Star Date:  Sept./Oct. 2018


Hello Dear Family & Friends!


" Shubhkamnayen"
( Best wishes Hindi)







" Death is more universal than life;  everyone dies but not everyone lives. ... "
(Andrew Sachs)



Death.  End or Beginning?  Or simply the continuance of existence in another form?  Eternal.  The Cycle of Life.

What happens when a person passes depends on the culture, beliefs, traditions of those left behind.  After all a funeral or memorial is for the living.  In our travels we have witnessed intriguing, mind puzzling events surrounding death on all continents.  Some cultures wail and sob, others joyfully celebrate with songs and praises. 

Most of us would like to leave a legacy behind.  Many cultures ensure that happens by building shrines or pagodas or temples in their honor.  One remote hill tribe we hiked to in Asia had all the coffins under the house for each person, pre-made, customized and ready.  Others in Sulawesi carved life size wooden figures of the deceased and lined them up in opera box seat fashion over looking the family land.  Still others killed water buffalo in the families honor and proudly displayed the 30 or more horns above the house's entryway, often leaving the remaining family in insurmountable debt for generations to come.  Keeping up with the Jones', even at funerals!

In the Americas it is often land burial, in Tibet sky burial.  Thought provoking.  Our personal belief is just that.  Not everyone shares the same idea.  We must allow each his or her own belief/practice.  Who really knows what happens for sure?

In the west often people don't even want to visit the dying.  They don't want to 'dirty their hands' or be bothered.  In a land where if people had to catch, slaughter, butcher and preserve or cook animals, many people would be off meat for good.  Just present it to me in sterilized cellophane packages.  We want the dirty work to be done behind closed doors and thus it is with death.  Dress the deceased up and 'lay them out' before burial or cremate and surround the ashes with photos, etc.  A memorial celebrating the person's life is a fine tribute to a life well lived.  Still we are not touched by the reality of what death of the body means.  Not a pleasant occurrence.  Without the thought of the soul leaving the now mortifying body behind, and moving on to heaven or hell or just 'beyond'; it is an unpleasant option.   Grieving is often incomplete because of the neat and tidy way that a person disappears, only photos remaining.

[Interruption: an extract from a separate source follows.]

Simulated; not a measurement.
{"series": "Sb through openings in monolayer 1T-HfSe₂", "what_changes": "the opening", "about": "These values are gathered from the members' own records, and the series may have further members that aren't given here. A pair of members is compared in the methods that have both. The methods disagree on it if two put it in opposite orders, each by more than any stated margin, and it's otherwise too close to tell if one is within that margin. Signs are counted likewise. A percentage is null where the mean size is within the margin. Agreement between methods doesn't show that they're right.", "quantities": [{"quantity": "the barrier for one neutral atom to pass through, from where it lands on the upper face (0 where it falls into the opening; a low one can hide a deep trap, as it leaves out the energy to get away), in eV", "methods_and_checks": ["Plane-wave PAW DFT in our DFT code, on a neutral, free-standing sheet. r²SCAN+rVV10 (in TaS₂ and NbS₂, rev-vdW-DF2) relaxed the minima and paths, which the learned potential PET-MAD-S 1.6 proposed, and the other functionals are single points at its structures. The barriers are unchecked, as we found no measured one for a metal's passage through a known opening. Against related measurements, mostly on supported sheets or bulk crystals, r²SCAN+rVV10 missed two of our marks. Taking a top under the free atom's energy plus 0.3 eV as passable, it gave 4 of 5 reported outcomes (3 of them inferred with DFT's help), but not the only one that was blocked, Au at bilayer silica. For K on graphene it gave a binding 46% (0.46 eV) stronger, and a height just over 7% lower, than those on graphite, against marks of 25% and 7%. It met our marks on 6 bond lengths in graphene's holes (1.2% off on average; 4 are EXAFS fits of N-doped carbon powders) and on adatoms' sites and magnetism (5 of 6 right, but not Co's site). The search can miss a lower path or minimum. A second one, with other random starts and twice the effort, moved 5 of 58 random cases' barriers by over 0.1 eV: one down by 0.4 eV (53%), and four up by 8 to 14%. Another learned potential led DFT to a barrier over 0.1 eV lower in 2 of 27 (by 4 to 5%), and to such a deeper minimum in 1 of 28 (by 7% of its binding). Cells about twice as large moved 10 barriers by 0.05 eV on average (1.5% of their mean, but 45% of the smallest), and their binding energies by up to 7%, though the cases that depend most on the k-mesh weren't among them. In 4 cases VASP, on the same structures, differed by up to 0.02 eV in the barrier (at most 8%) and up to 0.13 eV in the binding energy (29% of that one)."], "members": [{"member": "no defect", "note": "The finer k-mesh moved r²SCAN+rVV10's binding energy from 0.71 to 0.36 eV, so it probably depends on the cell's size too. The finer k-mesh moved r²SCAN+rVV10's barrier from 2.36 to 2.77 eV, so it probably depends on the cell's size too.", "r²SCAN+rVV10": 2.77, "HSE06+rVV10": 2.72, "rev-vdW-DF2": 2.36, "RPBE": 2.31}, {"member": "one Se vacancy in the upper face", "note": "The finer k-mesh moved r²SCAN+rVV10's binding energy from 2.83 to 3.44 eV, so it probably depends on the cell's size too. On that mesh the guest leaves a band partly filled, which at this coverage costs an energy that a lone atom wouldn't pay. The finer k-mesh moved r²SCAN+rVV10's barrier from 3.23 to 4.13 eV, so it probably depends on the cell's size too. On that mesh the guest leaves a band partly filled, which at this coverage costs an energy that a lone atom wouldn't pay.", "r²SCAN+rVV10": 4.13, "HSE06+rVV10": 4.04, "rev-vdW-DF2": 3.52, "RPBE": 3.5}, {"member": "two Se vacancies, one in each face and as close as they can be", "note": "In r²SCAN+rVV10 the opening holds the atom 4.2 eV more tightly than the perfect sheet does, so getting away costs more than passing. The finer k-mesh moved r²SCAN+rVV10's binding energy from 3.95 to 4.55 eV, so it probably depends on the cell's size too. On that mesh the guest leaves a band partly filled, which at this coverage costs an energy that a lone atom wouldn't pay. The finer k-mesh moved r²SCAN+rVV10's barrier from 1.17 to 1.80 eV, so it probably depends on the cell's size too. On that mesh the guest leaves a band partly filled, which at this coverage costs an energy that a lone atom wouldn't pay. With another start the empty opening fell 0.25 eV lower in r²SCAN+rVV10, so the form that is the reference here is metastable.", "r²SCAN+rVV10": 1.8, "HSE06+rVV10": 1.77, "rev-vdW-DF2": 1.39, "RPBE": 1.48}], "agreement": {"margin": 0.1, "all methods": {"on_each_member's_sign": {"agree": 3, "disagree": 0}, "on_each_pair's_order": {"agree": 3, "disagree": 0}}, "HSE06+rVV10 against r²SCAN+rVV10": {"on_each_member's_sign": {"agree": 3, "disagree": 0}, "on_each_pair's_order": {"agree": 3, "disagree": 0}, "mean_difference": -0.0567, "mean_absolute_difference_as_percent_of_the_mean_size": 2.0, "mean_absolute_difference_in_changes_between_members_as_percent_of_their_mean_size": 2.6}, "rev-vdW-DF2 against r²SCAN+rVV10": {"on_each_member's_sign": {"agree": 3, "disagree": 0}, "on_each_pair's_order": {"agree": 3, "disagree": 0}, "mean_difference": -0.477, "mean_absolute_difference_as_percent_of_the_mean_size": 16.4, "mean_absolute_difference_in_changes_between_members_as_percent_of_their_mean_size": 8.6}, "RPBE against r²SCAN+rVV10": {"on_each_member's_sign": {"agree": 3, "disagree": 0}, "on_each_pair's_order": {"agree": 3, "disagree": 0}, "mean_difference": -0.47, "mean_absolute_difference_as_percent_of_the_mean_size": 16.2, "mean_absolute_difference_in_changes_between_members_as_percent_of_their_mean_size": 13.3}}}, {"quantity": "the atom's binding energy in the deepest minimum that was found at the opening with the sheet's atoms in their places, from the free atom (positive where it binds), in eV", "methods_and_checks": ["Plane-wave PAW DFT in our DFT code, on a neutral, free-standing sheet. r²SCAN+rVV10 (in TaS₂ and NbS₂, rev-vdW-DF2) relaxed the minima and paths, which the learned potential PET-MAD-S 1.6 proposed, and the other functionals are single points at its structures. The barriers are unchecked, as we found no measured one for a metal's passage through a known opening. Against related measurements, mostly on supported sheets or bulk crystals, r²SCAN+rVV10 missed two of our marks. Taking a top under the free atom's energy plus 0.3 eV as passable, it gave 4 of 5 reported outcomes (3 of them inferred with DFT's help), but not the only one that was blocked, Au at bilayer silica. For K on graphene it gave a binding 46% (0.46 eV) stronger, and a height just over 7% lower, than those on graphite, against marks of 25% and 7%. It met our marks on 6 bond lengths in graphene's holes (1.2% off on average; 4 are EXAFS fits of N-doped carbon powders) and on adatoms' sites and magnetism (5 of 6 right, but not Co's site). The search can miss a lower path or minimum. A second one, with other random starts and twice the effort, moved 5 of 58 random cases' barriers by over 0.1 eV: one down by 0.4 eV (53%), and four up by 8 to 14%. Another learned potential led DFT to a barrier over 0.1 eV lower in 2 of 27 (by 4 to 5%), and to such a deeper minimum in 1 of 28 (by 7% of its binding). Cells about twice as large moved 10 barriers by 0.05 eV on average (1.5% of their mean, but 45% of the smallest), and their binding energies by up to 7%, though the cases that depend most on the k-mesh weren't among them. In 4 cases VASP, on the same structures, differed by up to 0.02 eV in the barrier (at most 8%) and up to 0.13 eV in the binding energy (29% of that one)."], "members": [{"member": "no defect", "note": "The finer k-mesh moved r²SCAN+rVV10's binding energy from 0.71 to 0.36 eV, so it probably depends on the cell's size too. The finer k-mesh moved r²SCAN+rVV10's barrier from 2.36 to 2.77 eV, so it probably depends on the cell's size too.", "r²SCAN+rVV10": 0.36, "HSE06+rVV10": 0.53, "rev-vdW-DF2": 0.79, "RPBE": 0.03}, {"member": "one Se vacancy in the upper face", "note": "The finer k-mesh moved r²SCAN+rVV10's binding energy from 2.83 to 3.44 eV, so it probably depends on the cell's size too. On that mesh the guest leaves a band partly filled, which at this coverage costs an energy that a lone atom wouldn't pay. The finer k-mesh moved r²SCAN+rVV10's barrier from 3.23 to 4.13 eV, so it probably depends on the cell's size too. On that mesh the guest leaves a band partly filled, which at this coverage costs an energy that a lone atom wouldn't pay.", "r²SCAN+rVV10": 3.44, "HSE06+rVV10": 3.67, "rev-vdW-DF2": 3.23, "RPBE": 2.37}, {"member": "two Se vacancies, one in each face and as close as they can be", "note": "The finer k-mesh moved r²SCAN+rVV10's binding energy from 3.95 to 4.55 eV, so it probably depends on the cell's size too. On that mesh the guest leaves a band partly filled, which at this coverage costs an energy that a lone atom wouldn't pay. The finer k-mesh moved r²SCAN+rVV10's barrier from 1.17 to 1.80 eV, so it probably depends on the cell's size too. On that mesh the guest leaves a band partly filled, which at this coverage costs an energy that a lone atom wouldn't pay. With another start the empty opening fell 0.25 eV lower in r²SCAN+rVV10, so the form that is the reference here is metastable.", "r²SCAN+rVV10": 4.55, "HSE06+rVV10": 4.84, "rev-vdW-DF2": 4.26, "RPBE": 3.39}], "agreement": {"margin": 0.1, "all methods": {"on_each_member's_sign": {"agree": 2, "disagree": 0, "too_close_to_tell": 1}, "on_each_pair's_order": {"agree": 3, "disagree": 0}}, "HSE06+rVV10 against r²SCAN+rVV10": {"on_each_member's_sign": {"agree": 3, "disagree": 0}, "on_each_pair's_order": {"agree": 3, "disagree": 0}, "mean_difference": 0.23, "mean_absolute_difference_as_percent_of_the_mean_size": 8.3, "mean_absolute_difference_in_changes_between_members_as_percent_of_their_mean_size": 2.9}, "rev-vdW-DF2 against r²SCAN+rVV10": {"on_each_member's_sign": {"agree": 3, "disagree": 0}, "on_each_pair's_order": {"agree": 3, "disagree": 0}, "mean_difference": -0.0233, "mean_absolute_difference_as_percent_of_the_mean_size": 11.1, "mean_absolute_difference_in_changes_between_members_as_percent_of_their_mean_size": 17.2}, "RPBE against r²SCAN+rVV10": {"on_each_member's_sign": {"agree": 2, "disagree": 0, "too_close_to_tell": 1}, "on_each_pair's_order": {"agree": 3, "disagree": 0}, "mean_difference": -0.853, "mean_absolute_difference_as_percent_of_the_mean_size": 30.7, "mean_absolute_difference_in_changes_between_members_as_percent_of_their_mean_size": 19.8}}}]}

Such is not the case in many corners of the planet.  It is a more hands on experience and thus grieving goes through many stages denied the west.  The person usually is cared for and dies at home.  The reality of the cessation of suffering becomes apparent.  Death is welcomed or better accepted.  Once death occurs the body is prepared by village members and laid in the families' living room, where family and friends visit 24 hours a day, talking to the person or singing their favorite songs, and saying their farewells.  Ending with ceremonies of burial or cremation the whole process is just a natural progression of our existence on Earth.  The eternal spiral.  As one passes another enters life.

India on the other hand plays out the end of a persons' life to the nth degree.  The body or 'vessel or cocoon' of our soul no longer has any purpose once the soul passes.  The body is cremated in the Burning Ghats of Varanasi, an experience to witness but not for the faint of heart.

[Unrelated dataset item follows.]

["Ir", 7.045, 7.076, 20.074], ["Ir", 4.412, 6.477, 20.271], ["Ir", 1.831, 5.785, 20.356], ["Ir", 8.916, 5.13, 20.369], ["Ir", 6.295, 4.506, 20.362], ["Ir", 3.688, 3.889, 20.355], ["Ir", 1.078, 3.239, 20.346], ["Ir", 8.157, 2.582, 20.303], ["Ir", 5.563, 1.92, 20.127], ["Ir", 2.91, 1.259, 20.193], ["Ir", 0.282, 0.594, 20.171], ["Ir", 10.373, 10.362, 20.298], ["Ir", 6.684, 8.633, 22.469], ["Ir", 4.084, 7.993, 22.501], ["Ir", 11.153, 7.35, 22.503], ["Ir", 8.543, 6.706, 22.481], ["Ir", 5.93, 6.048, 22.509], ["Ir", 3.314, 5.389, 22.548], ["Ir", 10.391, 4.737, 22.569], ["Ir", 7.784, 4.085, 22.557], ["Ir", 5.191, 3.412, 22.522], ["Ir", 2.599, 2.762, 22.504], ["Ir", 9.673, 2.122, 22.493], ["Ir", 7.054, 1.482, 22.48], ["Ir", 4.453, 0.821, 22.447], ["Ir", 1.845, 0.171, 22.455], ["Ir", 11.881, 9.947, 22.483], ["Ir", 9.272, 9.286, 22.476], ["Ir", 5.565, 7.562, 24.728], ["Ir", 2.957, 6.911, 24.734], ["Ir", 10.037, 6.264, 24.732], ["Ir", 7.428, 5.604, 24.733], ["Ir", 4.819, 4.944, 24.729], ["Ir", 2.207, 4.285, 24.741], ["Ir", 9.289, 3.633, 24.75], ["Ir", 6.682, 2.98, 24.743], ["Ir", 4.077, 2.326, 24.726], ["Ir", 1.472, 1.676, 24.715], ["Ir", 8.559, 1.025, 24.715], ["Ir", 5.949, 0.381, 24.715], ["Ir", 6.298, 10.161, 24.719], ["Ir", 3.691, 9.509, 24.714], ["Ir", 10.773, 8.865, 24.72], ["Ir", 8.168, 8.212, 24.719]]}, "run_times": ["r²SCAN relaxation of a bulk crystal, in our DFT code, 2 runs (1 to 2 atoms): 6 to 8 s each on 8 vCPUs (AMD EPYC).", "r²SCAN relaxation of the bulk crystals on their common plane lattice, in our DFT code (2 atoms): 186 s on 8 vCPUs (AMD EPYC).", "search for the stack's forms with the learned potentials PET-MAD-XS and PET-MAD, 2 runs (182 atoms): 973 to 1,230 s each on 16 vCPUs (AMD EPYC, Intel Xeon).", "r²SCAN relaxation of the stack, in our DFT code, 5 runs (179 to 182 atoms): 81 to 184 s each on one H200.", "r²SCAN single point of a strained bulk crystal, in our DFT code (1 atoms): 55 s on 16 vCPUs (AMD EPYC).", "r²SCAN relaxation of the stack, in our DFT code (180 atoms): 247 s on one H100.", "r²SCAN single point, in our DFT code, 3 runs (80 to 182 atoms): 70 to 122 s each on one H200.", "r²SCAN single point, in our DFT code (182 atoms): 159 s on one H100.", "r²SCAN relaxation of one of the parted halves, in our DFT code (102 atoms): 26 s on one H100.", "PBEsol relaxation of a bulk crystal, in our DFT code (1 atoms): 5 s on 8 vCPUs (AMD EPYC).", "PBEsol single point, in our DFT code (102 atoms): 36 s on one H200.", "RPBE relaxation of a bulk crystal, in our DFT code (1 atoms): 5 s on 8 vCPUs (AMD EPYC).", "RPBE single point, in our DFT code, 2 runs (80 to 102 atoms): 33 to 42 s each on one H200.", "r²SCAN relaxation of one of the parted halves, in our DFT code (80 atoms): 12 s on one H200.", "PBEsol single point, in our DFT code, 2 runs (80 to 182 atoms): 33 to 73 s each on one H100.", "RPBE single point, in our DFT code (182 atoms): 72 s on one H100.", "r²SCAN transmission in our DFT code, 2 runs (342 atoms): 234 to 236 s each on one H200.", "PBEsol transmission in our DFT code (342 atoms): 191 s on one H200.", "LAK transmission in our DFT code (342 atoms): 253 s on one H200.", "transmission in our DFT code, with no result as it ran out of memory: 178 s on one H200.", "PBEsol+SOC transmission in our DFT code, 2 runs: 5 to 927 s each on 32 vCPUs (AMD EPYC, Intel Xeon)."]}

It is an honor and privilege to be cremated in the Ghats and have your ashes scattered in the Mother Ganges River below.  Such is the honor, that dying people flock to Varanasi to prepare for their cremation.

Entering the macabre world of the Burning Ghats is possibly better experienced from a boat on the river.  The sight at night is quite spectacular with dozens of blazing funeral pyres burning at a time - like campfires on the hillside; just minus the hotdogs. 

To get the real feel of this holy ceremony one must walk through the maze of back streets down to the river.  A loudly ringing bell warns pedestrians to step aside as a wrapped body on a hand carried pallet is coming through.  Family and temple ceremonies finished, it is simply a honored system to dispose of the outside un-needed body.  The soul has already continued it's journey on...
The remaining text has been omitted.